Prayers appreciated over the next week. I've begun what I call, after 17 moves, Preliminary Packing. In this case it means sorting, organizing and making lists and piles of things to go into the RV. I've also begun taking pictures off walls and packing them. Donald has already done one box collecting run. I'm hesitant to go whole hog on the packing because once I start, I won't quit. I know Me too well and I pack with the same intensity as I unpack: do it until It Is Done. There is no exaggeration in saying it's a bit stressful. This uncertainty may very well kill me. When, exactly, do I begin really packing? My boys think I'm giving up hope by doing the little I've done. They see no need for a practicalities discussion, generally my forte.
Then again, when has God ever been practical? How about practical miracles for a contradiction in terms? Donald and I have had several 11th hour Miracles in our marriage. For starters, when we were in Iceland I prayed for months that we would get our student loans paid off before we left the country. About six months before we left we found out the Navy had not been paying Donald enough and the whopping back payment came out to the exact amount we owed on our student loans, Forty Odd Thousand Dollars. Donald had a dramatic 11th hour Miracle just over a year ago. His commanding officer "happened" to walk in at the exact moment Donald was attempting suicide. I won't name all of our miracles; these are probably the most dramatic.
Many folks would call this fortuitous timing. I don't believe in luck and I do believe things happen for a reason even if we don't find out why. Do I believe God could do a miracle this week?
If He created the universe in a week (and yes, I unequivocally disavow a Big Bang; I have a great Einstein quote if you are interested) then certainly getting my husband a job, selling the RV or both should pose no problem. I've come to realize, this is, in part, what the last three months have been about.

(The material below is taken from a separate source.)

# Machine-learning estimates

ML-r2SCAN meta-GGA predicts that a neutral N vacancy in ScHf2N3 (space group C2/m) has a total magnetic moment change ΔM upon vacancy formation of 0.001 μB. ML-r2SCAN meta-GGA gives a neutral vacancy on the Ni sublattice in Heusler Ni$_2$ZrAl a total magnetic moment change ΔM upon vacancy formation of -0.003 μB. ML-r2SCAN meta-GGA gives a neutral vacancy on the O sublattice in triclinic Rb$_2$ZrGe$_2$O$_7$ (space group P$\bar{1}$) a total magnetic moment change ΔM upon vacancy formation of -0.001 μB. ML-r2SCAN meta-GGA gives a neutral vacancy on the Sn sublattice in rhombohedral Ti$_{25}$Ni$_{27}$Sn$_{26}$ (space group R3) a total magnetic moment change ΔM upon vacancy formation of 0.007 μB. ML-r2SCAN meta-GGA gives a neutral Co vacancy in InCoPt2 (space group I4/mmm) a total magnetic moment change ΔM upon vacancy formation of -2.461 μB. ML-r2SCAN meta-GGA gives a neutral vacancy on the C sublattice in orthorhombic ZrHf$_3$C$_4$ (space group Cmmm) a total magnetic moment change ΔM upon vacancy formation of 0.002 μB. ML-r2SCAN meta-GGA gives a neutral vacancy on the Rh sublattice in tetragonal WMo$_4$Rh$_5$ (space group P4/mmm) a total magnetic moment change ΔM upon vacancy formation of 0.001 μB. ML-HSE06 hybrid DFT gives a neutral vacancy on the O sublattice in orthorhombic SrPbGeO$_4$ (space group P2$_1$2$_1$2$_1$) a total magnetic moment change ΔM upon vacancy formation of 0.001 μB. ML-r2SCAN+rVV10 gives a neutral Te vacancy in Sr3Ge4Te (space group I4/mcm) a total magnetic moment change ΔM upon vacancy formation of 0.002 μB. ML-HSE06 hybrid DFT gives a neutral vacancy on the O sublattice in monoclinic Sn$_3$WO$_6$ (space group C2/c) a total magnetic moment change ΔM upon vacancy formation of 0.001 μB. ML-r2SCAN meta-GGA gives a neutral Pb vacancy in Pb4PtRu3O14 (space group R-3m) a total magnetic moment change ΔM upon vacancy formation of 0.008 μB. ML-r2SCAN meta-GGA predicts that a neutral vacancy on the N sublattice in rhombohedral HgBe$_{10}$C$_4$N$_2$ (space group R$\bar{3}$m) has a total magnetic moment change ΔM upon vacancy formation of 0.006 μB. ML-r2SCAN+rVV10 predicts that a neutral Pt vacancy in Pd3Pt3Sn2Bi4 (space group C2/m) has a total magnetic moment change ΔM upon vacancy formation of 0.002 μB. ML-r2SCAN meta-GGA gives a neutral vacancy on the Co sublattice in tetragonal Hf$_4$Co$_3$ (space group I4/mmm) a total magnetic moment change ΔM upon vacancy formation of -1.168 μB. ML-r2SCAN meta-GGA gives a neutral vacancy on the N sublattice in monoclinic Na$_4$ScHf$_2$N$_5$ (space group P2$_1$/c) a total magnetic moment change ΔM upon vacancy formation of 0.010 μB. ML-r2SCAN meta-GGA predicts that a neutral vacancy on the Ge sublattice in tetragonal Y$_5$AuGe$_4$ (space group I4/m) has a total magnetic moment change ΔM upon vacancy formation of -0.001 μB.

Faith. More specifically, my faith.
We were challenged recently to hang on to the last thing we confidently knew God was telling us. The last thing we confidently knew was that in April, God wanted us in Salem. Everything since then would point the opposite direction since no job has cropped up, the RV hasn't sold and we are running out of money. Trust me, I have been questioning God for some time. He is being silent. For now. Maybe being in Salem was only meant for short term. Maybe being in Salem doesn't mean this particular house. Maybe if everything had happened on my schedule and my terms then the results would be about Me. Maybe the last three months means I need to ramp up my faith in an all-powerful God so that the results would be about Him and the Twist family testimony to His faithfulness and goodness. I have two sons who have put my faith to shame recently by their fierce conviction that God will do "something."
When He does do "something," look out! I'm sure it will make one heck of a blog!